Closed anntzer closed 1 year ago
The linked implementation uses a sort to do weighted quantiles. From a performance perspective, that is definitely not ideal -- I'm pretty sure this can be done in time O(n) instead of O(n log(n)).
It is pretty clear that (a trivial adaptation of) quickselect can achieve O(n) performance for extracting a single percentile (not that I'd really want to write one).
However (while this is probably a separate issue), I believe that a basic approach will mean (even in the unweighted case) a O(kn) cost for computing k percentiles. Indeed, a basic timing of np.percentile(np.arange(n), np.linspace(0, 100, n))

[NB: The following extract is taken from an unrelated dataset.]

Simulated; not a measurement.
{"formula": "MnNbPdSe4", "space_group": "Cm", "property": "electric field gradients and quadrupole couplings", "method": {"name": "r²SCAN", "program": "dft", "known_error": "In our tests on 74 crystals, none a known magnet or with a U, 83 quadrupole couplings lay typically 10% from the measured ones, but small ones can be far off, and in four salts with nearly degenerate d orbitals Fe's Mössbauer splittings were mostly 1.6 to 3 times too large."}, "notes": ["The gradients are for atoms at rest. Vzz is the tensor's principal value of largest size. A coupling is the size of eQVzz/h, for the isotope's tabulated quadrupole moment Q (Stone, IAEA, INDC(NDS)-0833, 2021). A site's number counts its element's sites in the structure's order.", "The gradients are those of the magnetic state, whose order, uneven filling of the orbitals or slight distortion can give a site a gradient or an asymmetry that the structure's symmetry forbids. Where it makes a site's atoms differ, the largest is given. An NQR line leaves out the hyperfine field of that order, which would split it.", "The remaining notes are on the crystal's structure and ground state.", "Without a U, r²SCAN can turn an insulating sulfide or selenide with moments into a metal, as r²SCAN did GaV₄S₈ in our tests, though most such metals had no gap in HSE06 either.", "r²SCAN can give a metal moments that are too large, or that the real one lacks, and can choose the wrong order."], "caution": "Some of these results are doubtful; see the notes after them.", "structure": {"cell": {"a": 13.757, "b": 3.532, "c": 6.754, "beta": 116.57}, "sites": [["Mn", "2a", 0, 0, 0], ["Pd", "2a", 0.2258, 0, 0.1184], ["Nb", "2a", 0.7455, 0, 0.7857], ["Se", "2a", 0.0959, 0, 0.7038], ["Se", "2a", 0.3648, 0, 0.7018], ["Se", "2a", 0.6354, 0, 0.2719], ["Se", "2a", 0.8709, 0, 0.1914]], "relaxed_in": "r²SCAN", "starting_structure": "a calculated one from the Open Quantum Materials Database"}, "values": {"sites": {"Mn": {"Vzz_1e21_V_per_m2": -2.51, "asymmetry": 0.67, "isotope": "55Mn", "quadrupole_coupling_size_MHz": 20.0, "highest_NQR_line_MHz": 5.6}, "Pd": {"Vzz_1e21_V_per_m2": null}, "Nb": {"Vzz_1e21_V_per_m2": 7.52, "asymmetry": 0.73, "Vzz_axis": "at 28° to its shortest bond (to Se)", "isotope": "93Nb", "quadrupole_coupling_size_MHz": 58.2, "highest_NQR_line_MHz": 9.27}, "Se1": {"Vzz_1e21_V_per_m2": 13.5, "asymmetry": 0.21}, "Se2": {"Vzz_1e21_V_per_m2": -7.76, "asymmetry": 0.93}, "Se3": {"Vzz_1e21_V_per_m2": -10.6, "asymmetry": 0.05}, "Se4": {"Vzz_1e21_V_per_m2": -12.7, "asymmetry": 0.31}}}, "ground_state": {"method": "r²SCAN", "program": "dft", "energy_above_hull_meV_per_atom": 118, "magnetic_order": "antiferromagnetic"}, "notes_on_the_results": {"notes": ["In 10²¹ V/m², Vzz comes out as −7.09 (asymmetry 0.08) at Pd. That isn't given as a value, since it's what is left of large parts that cancel, on which our codes have disagreed.", "By Löwdin's projections, Nb's d orbitals hold 4.06 electrons, and dxy + dx²−y² − (dxz + dyz)/2 − dz² is +0.10, with z along the axis of Vzz. These counts move charge from anions to cations, so they compare only between sites with like neighbours, and to about 0.03 electron. A positive imbalance makes Vzz more positive, but uneven p orbitals, which aren't counted, often outweigh it.", "At Mn, Se1, Se2, Se3 and Se4, a coarser mesh of k-points may change the gradient by up to a quarter, or by 0.04 × 10²¹ V/m² where it is small.", "Where the asymmetry is near 1, Vzz's sign and axis say little.", "The remaining notes are on the crystal's structure and ground state.", "In its magnetic order, a distortion shifts atoms by up to 0.01 Å, which is averaged out in the structure that is given."]}, "run_times": {"this_property": ["r²SCAN single point with electric field gradients, 2 runs (14 atoms, spin-polarised): 1.8 min (336 k-points) and 4.3 min (720 k-points) on 16 vCPUs (AMD EPYC).", "r²SCAN single point (14 atoms, 336 k-points, spin-polarised): 3.4 min on 16 vCPUs (AMD EPYC).", "Together these used 2.5 vCPU-hours."]}}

for various n suggests a O(n²) cost for extracting n percentiles off a size n array, where the "naïve" sorting approach trivially achieves O(k + n log n).
@anntzer I believe the P-square algorithm can find n percentiles in linear time in the size of the data and maybe logarithmic in the size of the buckets?
A quick looks seems to suggest that this is an approximate algorithm, which is too bad.
Investigating a bit more, I see that for small arrays (100 elements), full sorting is faster that introselect even for a single percentile! For 1000 elements, full sorting is faster as soon as we request at least 5 (equally spaced) percentile points. (All timings were done with interpolation="higher"
to simplify the sorting version of the code, but this in fact helps the introselect version more, as the default interpolation="linear"
effectively doubles the number of percentiles that are needed).
I have been doing some research on this. The best I have been able to determine so far is O(log^2(n))
for partitioning with arbitrary weights. This is not a trivial problem.
FWIW, https://www.mpi-inf.mpg.de/~mehlhorn/ftp/multiselection.ps claims to present a "near optimal" algorithm for multiple selection.
Related to #8935
Could this issue be closed as predecessing duplicate of #8935?
Yeah, sure, why not. If anyone seriously pushes this again they probably find if there is anything interesting here. Thanks for the note.
Support for weights in
percentile
would be nice to have. A quick look suggests https://github.com/nudomarinero/wquantiles; I'd be happy to make a PR out of this implementation if there's interest.